One intuitive way to help you get your head around the problem is to draw a d(t) graph, with distance travelled on the vertical axis, and time on the horizontal axis. Draw the start of the trip as a line going up to the right with the slope corresponding to 90kph. At some point, reduce the slope to 60kph for 15 minutes, and then resume the original 90kph slope. Now draw a horizontal line at some distance that is after the resumption of 90kph. See how that horizontal line intersects the two lines (original 90kph-only line and the modified line) at two places? The difference in time between those two intersection points stays constant as time and distance proceed after returning to the original speed...

3. Aug 11, 2009

### ideasrule

So he drove 30 km/h slower for 15 minutes. A hypothetical car driving 90 km/h would see him receding at 30 km/h for 15 minutes, and get left behind by a certain distance (what's the distance?) He then has to cover that distance at 90 km/h.

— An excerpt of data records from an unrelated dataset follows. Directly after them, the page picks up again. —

Properties predicted by machine learning (not simulated directly).

[ML-r2SCAN+rVV10] TiO₂–WO₃–TeO₂ glass (57 mol% TiO₂, 29 mol% WO₃, 14 mol% TeO₂) (remark: a learned potential made the glass): material density = 4.94 g/cc
[ML-r2SCAN+rVV10 with HSE06 band edges] monolayer WSSe (Se side down) on Ir(111) (remark: this method failed a lab check): electron barrier height = 1.15 eV
[ML-r2SCAN+rVV10] Ga₂Se₅ in I4/m: electron effective mass = 0.32 m_0
[ML-HSE06 hybrid DFT] Cu₆Er₂Sb₂Se₃S₆ in P3, vacant Cu site (remark: further charges may be stable; 4f levels left out): acceptor level (0/-1) above Ev = 0.04 eV
[ML-r2SCAN+rVV10] InAl2P3 in Cmc21: electron effective mass = 0.42 m_0
[ML-r2SCAN+rVV10] Cu₂GeSe₃(010)/rhombohedral Al₂O₃(01-12) junction (remark: this method failed a lab check): W_sep = 0.70 J/m^2
[ML-HSE06 hybrid DFT] ordered RuSe₀.₅S₁.₅ in P2₁: estimated band gap = 1.46 eV
[ML-r2SCAN meta-GGA] CsTi2Zr3N6 in P-3m1: shear modulus μ = 102 GPa
[ML-r2SCAN+rVV10] amorphous In46Sn25Fe16Zn13 oxide (remark: a learned potential made the glass): material density = 6.48 g/cc
[ML-r2SCAN+rVV10 with HSE06 band edges] KBr(110)/TiN(001) interface: electron barrier height = 1.32 eV
[ML-r2SCAN+rVV10] Ta₂Si(112)/TiN(001) interface (remark: this method failed a lab check): W_sep = 2.49 J/m^2
[ML-r2SCAN meta-GGA] FeSbO₃ in P2₁/c: r2SCAN-BTE orientationally averaged lattice thermal conductivity at room temperature in the isotopically pure limit = 2.98 W m-1 K-1
[ML-r2SCAN meta-GGA] CuNiSb8O22 in Imm2, neutral Cu vacancy, Cu-rich: ΔEf = 4.47 eV
[ML-r2SCAN meta-GGA] PuNiLaO₆ in P-31c: hole effective mass = 6.2 m_0
[ML-r2SCAN with HSE06 band edges] ScRh₃ on c-BN(110) (remark: this method failed a lab check): electron barrier height = 2.96 eV
[ML-r2SCAN+rVV10] Bi₃Au in R-3m, (0001)-oriented surface: specific surface energy = 0.52 J/m^2
[ML-r2SCAN meta-GGA] Sr₄Li₄Sb₃As in Pmc2₁, (010)-oriented surface, from the bulk band edges: ionization potential = 2.43 eV
[an ML model of a dielectric-dependent hybrid + SOC] NaTaO₃–LaGaO₃ heterointerface on a (001) BiAl₀.₇₅Ga₀.₂₅O₃ substrate (remark: this method failed a lab check): valence band discontinuity ΔEv (positive if higher in NaTaO₃) = -0.30 eV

Another intuitive way of doing it is to calculate the time he would take at 90 km/h, calculate the time he actually took, and subtract the two. Since you don't know the distance, call it "x" and hope that it cancels out at the end.

4. Aug 11, 2009

### kuruman

Yet another way:

At 90 km/hr, he covers 1.5 miles/min (90/60)
At 60 km/hr, he covers 1.0 miles/min

So over the 15 minutes that it's raining, he falls behind 0.5*15 = 7.5 miles.
How long will it take him to cover that "lag distance" if he actually traveled at 1.5 miles/min? That's the lag time.

5. Aug 11, 2009

### Staff: Mentor

Okay, that's enough help everybody. Now it's time to let the OP finish off the problem.

And we'll see if he can spot the typo in the quoted post above...

6. Aug 11, 2009

### kuruman

Oops. I just got back from a driving (US) trip.

7. Aug 12, 2009

### Paulo Serrano

I knew it was easy. :p

Using a slight variation of berkeman's method, I found that the answer is A, 5 minutes.

90 km/h ---------> 1.5 km/min
60 km/h ---------> 1 km/min

The distance traveled at the reduced speed was 15 km. How long does it take for each speed?
1.5 km/min -----> 10 minutes
1.0 km/min -----> 15 minutes

The difference between the two speeds is 5 minutes.

Thanks guys.